:: Apply what you read ::
**1.** Going by the passage on the Fairness Doctrine, how many years ago was the doctrine repealed?
**2.** List every person mentioned by name in the passage on the Fairness Doctrine, giving each name as it appears there.

:: Provided passage ::
BEGIN

(Written 29 July 2007)
Philip Terzian gets it right in his piece Radio Free America:
Revival of the Fairness Doctrine is not intended to facilitate "both sides of the story" but to shut down conservative talk radio. Why? Because efforts to invent a successful left-wing Limbaugh have consistently failed, and what Jim Hightower, Mario Cuomo, and Al Franken's Air America cannot manage on the air might be accomplished by congressional action. This has been a forlorn cause of the left since the Fairness Doctrine was repealed 20 years ago; but now that Democrats control Congress, new life has been breathed into the effort. A Democratic president could appoint enough compliant commissioners to the FCC to accomplish the mission. Or Congress could act.

END

:: Provided data ::
BEGIN

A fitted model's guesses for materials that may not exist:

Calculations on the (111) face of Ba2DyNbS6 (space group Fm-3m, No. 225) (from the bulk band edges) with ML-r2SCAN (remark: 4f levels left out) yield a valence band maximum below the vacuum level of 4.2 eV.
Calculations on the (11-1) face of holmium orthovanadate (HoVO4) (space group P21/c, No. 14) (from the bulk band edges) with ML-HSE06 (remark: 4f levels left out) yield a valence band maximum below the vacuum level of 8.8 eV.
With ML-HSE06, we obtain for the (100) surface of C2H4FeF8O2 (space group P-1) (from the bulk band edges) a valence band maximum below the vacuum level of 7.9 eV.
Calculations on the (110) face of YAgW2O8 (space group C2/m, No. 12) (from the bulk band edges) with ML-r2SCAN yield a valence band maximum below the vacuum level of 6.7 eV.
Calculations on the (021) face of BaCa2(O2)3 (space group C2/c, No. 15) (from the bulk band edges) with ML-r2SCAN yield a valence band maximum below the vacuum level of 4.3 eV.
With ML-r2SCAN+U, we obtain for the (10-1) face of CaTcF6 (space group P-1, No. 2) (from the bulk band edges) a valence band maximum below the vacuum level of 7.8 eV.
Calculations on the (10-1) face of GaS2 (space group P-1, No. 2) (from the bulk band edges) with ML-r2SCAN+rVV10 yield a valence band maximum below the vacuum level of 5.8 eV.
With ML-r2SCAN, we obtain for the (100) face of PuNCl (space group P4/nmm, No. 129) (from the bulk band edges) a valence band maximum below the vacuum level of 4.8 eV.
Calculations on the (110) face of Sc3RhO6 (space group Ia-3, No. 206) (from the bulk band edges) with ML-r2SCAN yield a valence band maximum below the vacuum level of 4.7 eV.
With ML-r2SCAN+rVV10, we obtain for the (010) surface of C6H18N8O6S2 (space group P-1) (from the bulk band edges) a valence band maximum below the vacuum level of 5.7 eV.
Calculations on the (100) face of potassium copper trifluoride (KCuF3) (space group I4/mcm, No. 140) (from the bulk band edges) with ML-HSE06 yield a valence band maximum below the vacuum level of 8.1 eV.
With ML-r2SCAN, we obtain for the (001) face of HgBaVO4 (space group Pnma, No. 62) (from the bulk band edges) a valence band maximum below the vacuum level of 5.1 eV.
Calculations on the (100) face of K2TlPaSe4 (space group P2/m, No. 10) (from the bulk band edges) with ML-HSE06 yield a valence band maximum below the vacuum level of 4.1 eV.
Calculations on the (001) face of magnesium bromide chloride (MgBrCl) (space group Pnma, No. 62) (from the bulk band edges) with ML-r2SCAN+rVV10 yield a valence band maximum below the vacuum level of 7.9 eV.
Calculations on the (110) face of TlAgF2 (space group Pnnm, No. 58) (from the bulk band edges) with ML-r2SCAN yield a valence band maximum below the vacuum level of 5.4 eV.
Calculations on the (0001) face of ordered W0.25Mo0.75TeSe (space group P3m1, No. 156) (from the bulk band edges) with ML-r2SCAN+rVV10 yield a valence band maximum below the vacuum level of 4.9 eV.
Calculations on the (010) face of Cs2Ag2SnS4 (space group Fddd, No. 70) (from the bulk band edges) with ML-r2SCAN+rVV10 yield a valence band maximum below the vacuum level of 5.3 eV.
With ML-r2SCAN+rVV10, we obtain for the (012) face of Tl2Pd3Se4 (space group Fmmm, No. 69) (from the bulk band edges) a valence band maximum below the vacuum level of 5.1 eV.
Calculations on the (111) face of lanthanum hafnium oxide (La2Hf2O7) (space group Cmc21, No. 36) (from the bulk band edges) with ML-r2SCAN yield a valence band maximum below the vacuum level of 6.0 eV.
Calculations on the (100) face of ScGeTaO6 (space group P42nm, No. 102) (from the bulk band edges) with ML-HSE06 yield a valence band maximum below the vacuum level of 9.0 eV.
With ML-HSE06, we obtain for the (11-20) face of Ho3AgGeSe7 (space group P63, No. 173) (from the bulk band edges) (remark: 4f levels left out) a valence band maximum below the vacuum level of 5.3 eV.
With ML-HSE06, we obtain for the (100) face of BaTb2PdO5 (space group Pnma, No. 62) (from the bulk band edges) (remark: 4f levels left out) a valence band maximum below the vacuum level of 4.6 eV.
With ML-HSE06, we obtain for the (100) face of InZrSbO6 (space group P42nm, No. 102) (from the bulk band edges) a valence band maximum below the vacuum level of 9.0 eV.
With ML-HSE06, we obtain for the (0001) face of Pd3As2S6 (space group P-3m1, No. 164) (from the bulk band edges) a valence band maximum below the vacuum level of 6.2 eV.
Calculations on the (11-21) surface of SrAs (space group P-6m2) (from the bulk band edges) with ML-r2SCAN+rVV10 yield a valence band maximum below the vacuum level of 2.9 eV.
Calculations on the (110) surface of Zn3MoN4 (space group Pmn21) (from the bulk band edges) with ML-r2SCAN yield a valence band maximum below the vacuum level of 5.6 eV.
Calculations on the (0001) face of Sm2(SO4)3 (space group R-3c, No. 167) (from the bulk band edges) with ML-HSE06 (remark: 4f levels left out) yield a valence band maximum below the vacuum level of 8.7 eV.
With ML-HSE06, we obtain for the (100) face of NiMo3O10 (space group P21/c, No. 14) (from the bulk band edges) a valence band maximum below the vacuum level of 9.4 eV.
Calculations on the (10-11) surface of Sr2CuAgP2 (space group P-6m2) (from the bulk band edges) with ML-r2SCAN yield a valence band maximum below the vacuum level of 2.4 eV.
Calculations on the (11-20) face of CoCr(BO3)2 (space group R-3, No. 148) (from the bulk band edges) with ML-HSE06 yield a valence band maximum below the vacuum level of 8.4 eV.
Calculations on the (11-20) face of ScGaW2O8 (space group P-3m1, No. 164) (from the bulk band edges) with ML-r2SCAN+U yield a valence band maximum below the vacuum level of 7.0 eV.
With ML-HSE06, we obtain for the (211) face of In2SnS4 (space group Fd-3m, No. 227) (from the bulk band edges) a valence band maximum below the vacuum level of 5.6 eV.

END

:: Task-by-task results ::
**1.** 20 years ago.

**2.**
- Philip Terzian
- Limbaugh
- Jim Hightower
- Mario Cuomo
- Al Franken